■ **Exercise description**: Of the records that follow, copy only the lines from the line containing "GGA-PBE, -, 4.68" to the line containing "GGA-PBE, -, 3.26", both included, exactly as written.

--*--

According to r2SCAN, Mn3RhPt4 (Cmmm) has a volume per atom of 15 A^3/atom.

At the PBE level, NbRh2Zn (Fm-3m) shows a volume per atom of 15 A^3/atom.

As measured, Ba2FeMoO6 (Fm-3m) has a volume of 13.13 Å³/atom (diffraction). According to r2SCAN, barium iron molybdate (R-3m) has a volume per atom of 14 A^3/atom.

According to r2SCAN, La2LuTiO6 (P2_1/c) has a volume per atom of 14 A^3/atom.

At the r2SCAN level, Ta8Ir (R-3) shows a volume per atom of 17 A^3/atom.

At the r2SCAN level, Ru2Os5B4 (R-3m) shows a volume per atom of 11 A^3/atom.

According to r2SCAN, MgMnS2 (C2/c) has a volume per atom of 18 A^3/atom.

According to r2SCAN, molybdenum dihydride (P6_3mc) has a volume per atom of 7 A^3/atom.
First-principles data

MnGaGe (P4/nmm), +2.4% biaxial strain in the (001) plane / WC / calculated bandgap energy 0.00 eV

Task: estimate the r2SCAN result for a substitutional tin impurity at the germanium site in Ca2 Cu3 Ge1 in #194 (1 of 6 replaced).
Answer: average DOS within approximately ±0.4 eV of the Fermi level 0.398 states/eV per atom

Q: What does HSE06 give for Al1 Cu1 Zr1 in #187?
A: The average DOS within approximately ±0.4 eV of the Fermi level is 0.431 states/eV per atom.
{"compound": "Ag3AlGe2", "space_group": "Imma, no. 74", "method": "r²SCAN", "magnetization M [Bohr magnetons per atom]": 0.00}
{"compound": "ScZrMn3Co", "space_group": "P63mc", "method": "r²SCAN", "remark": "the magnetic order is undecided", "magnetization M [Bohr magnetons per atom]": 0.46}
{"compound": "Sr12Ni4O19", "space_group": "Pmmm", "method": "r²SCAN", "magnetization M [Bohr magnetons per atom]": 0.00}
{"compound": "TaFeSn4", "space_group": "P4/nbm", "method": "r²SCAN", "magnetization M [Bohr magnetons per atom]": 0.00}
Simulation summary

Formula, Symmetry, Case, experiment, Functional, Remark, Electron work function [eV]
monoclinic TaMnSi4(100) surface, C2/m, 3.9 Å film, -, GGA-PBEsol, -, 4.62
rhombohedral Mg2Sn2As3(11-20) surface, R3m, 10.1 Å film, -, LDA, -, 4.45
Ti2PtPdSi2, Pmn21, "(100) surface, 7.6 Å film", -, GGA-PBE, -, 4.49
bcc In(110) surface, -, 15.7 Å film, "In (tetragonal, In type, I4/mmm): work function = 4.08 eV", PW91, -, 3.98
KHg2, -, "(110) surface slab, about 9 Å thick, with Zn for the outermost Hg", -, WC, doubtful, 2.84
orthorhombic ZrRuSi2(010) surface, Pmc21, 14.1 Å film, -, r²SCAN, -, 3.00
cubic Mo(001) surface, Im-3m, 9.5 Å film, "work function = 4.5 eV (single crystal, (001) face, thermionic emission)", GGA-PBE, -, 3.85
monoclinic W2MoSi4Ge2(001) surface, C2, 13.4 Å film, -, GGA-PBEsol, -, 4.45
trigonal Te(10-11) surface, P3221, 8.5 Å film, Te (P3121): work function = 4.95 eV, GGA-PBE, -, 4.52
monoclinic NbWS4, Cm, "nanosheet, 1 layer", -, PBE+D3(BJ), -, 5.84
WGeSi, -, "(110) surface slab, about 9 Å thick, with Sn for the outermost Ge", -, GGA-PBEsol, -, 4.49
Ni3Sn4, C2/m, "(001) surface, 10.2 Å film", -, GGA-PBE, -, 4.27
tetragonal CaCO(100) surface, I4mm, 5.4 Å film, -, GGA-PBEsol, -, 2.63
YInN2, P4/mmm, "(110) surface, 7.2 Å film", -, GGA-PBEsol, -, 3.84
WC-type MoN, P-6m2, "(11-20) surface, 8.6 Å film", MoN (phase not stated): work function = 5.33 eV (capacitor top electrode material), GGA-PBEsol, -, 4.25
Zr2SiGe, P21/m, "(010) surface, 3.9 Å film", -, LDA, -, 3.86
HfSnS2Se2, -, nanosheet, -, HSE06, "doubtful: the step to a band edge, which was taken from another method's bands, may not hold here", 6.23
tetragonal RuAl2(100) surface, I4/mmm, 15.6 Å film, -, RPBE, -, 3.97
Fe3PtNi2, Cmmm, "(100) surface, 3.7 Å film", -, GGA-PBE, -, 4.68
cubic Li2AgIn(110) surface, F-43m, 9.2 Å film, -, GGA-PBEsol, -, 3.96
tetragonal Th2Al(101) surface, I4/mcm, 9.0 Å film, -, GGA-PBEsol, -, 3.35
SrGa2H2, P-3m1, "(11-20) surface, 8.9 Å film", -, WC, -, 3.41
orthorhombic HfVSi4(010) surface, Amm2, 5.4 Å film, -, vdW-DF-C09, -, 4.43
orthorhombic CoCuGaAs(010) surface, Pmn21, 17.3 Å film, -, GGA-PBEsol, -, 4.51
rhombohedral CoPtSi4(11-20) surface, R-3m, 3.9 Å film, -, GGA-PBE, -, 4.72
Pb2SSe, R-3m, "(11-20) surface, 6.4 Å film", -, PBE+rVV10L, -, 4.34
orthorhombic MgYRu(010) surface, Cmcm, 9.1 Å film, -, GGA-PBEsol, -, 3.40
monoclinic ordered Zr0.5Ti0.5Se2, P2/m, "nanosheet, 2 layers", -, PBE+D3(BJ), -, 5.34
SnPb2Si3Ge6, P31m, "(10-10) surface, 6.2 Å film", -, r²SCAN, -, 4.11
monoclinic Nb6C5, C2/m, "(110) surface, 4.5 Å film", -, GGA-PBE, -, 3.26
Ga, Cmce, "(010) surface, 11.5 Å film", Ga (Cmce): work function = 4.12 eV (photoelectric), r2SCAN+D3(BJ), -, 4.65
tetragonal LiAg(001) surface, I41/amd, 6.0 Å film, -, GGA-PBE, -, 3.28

--*--

■ **Reply**:
Fe3PtNi2, Cmmm, "(100) surface, 3.7 Å film", -, GGA-PBE, -, 4.68
cubic Li2AgIn(110) surface, F-43m, 9.2 Å film, -, GGA-PBEsol, -, 3.96
tetragonal Th2Al(101) surface, I4/mcm, 9.0 Å film, -, GGA-PBEsol, -, 3.35
SrGa2H2, P-3m1, "(11-20) surface, 8.9 Å film", -, WC, -, 3.41
orthorhombic HfVSi4(010) surface, Amm2, 5.4 Å film, -, vdW-DF-C09, -, 4.43
orthorhombic CoCuGaAs(010) surface, Pmn21, 17.3 Å film, -, GGA-PBEsol, -, 4.51
rhombohedral CoPtSi4(11-20) surface, R-3m, 3.9 Å film, -, GGA-PBE, -, 4.72
Pb2SSe, R-3m, "(11-20) surface, 6.4 Å film", -, PBE+rVV10L, -, 4.34
orthorhombic MgYRu(010) surface, Cmcm, 9.1 Å film, -, GGA-PBEsol, -, 3.40
monoclinic ordered Zr0.5Ti0.5Se2, P2/m, "nanosheet, 2 layers", -, PBE+D3(BJ), -, 5.34
SnPb2Si3Ge6, P31m, "(10-10) surface, 6.2 Å film", -, r²SCAN, -, 4.11
monoclinic Nb6C5, C2/m, "(110) surface, 4.5 Å film", -, GGA-PBE, -, 3.26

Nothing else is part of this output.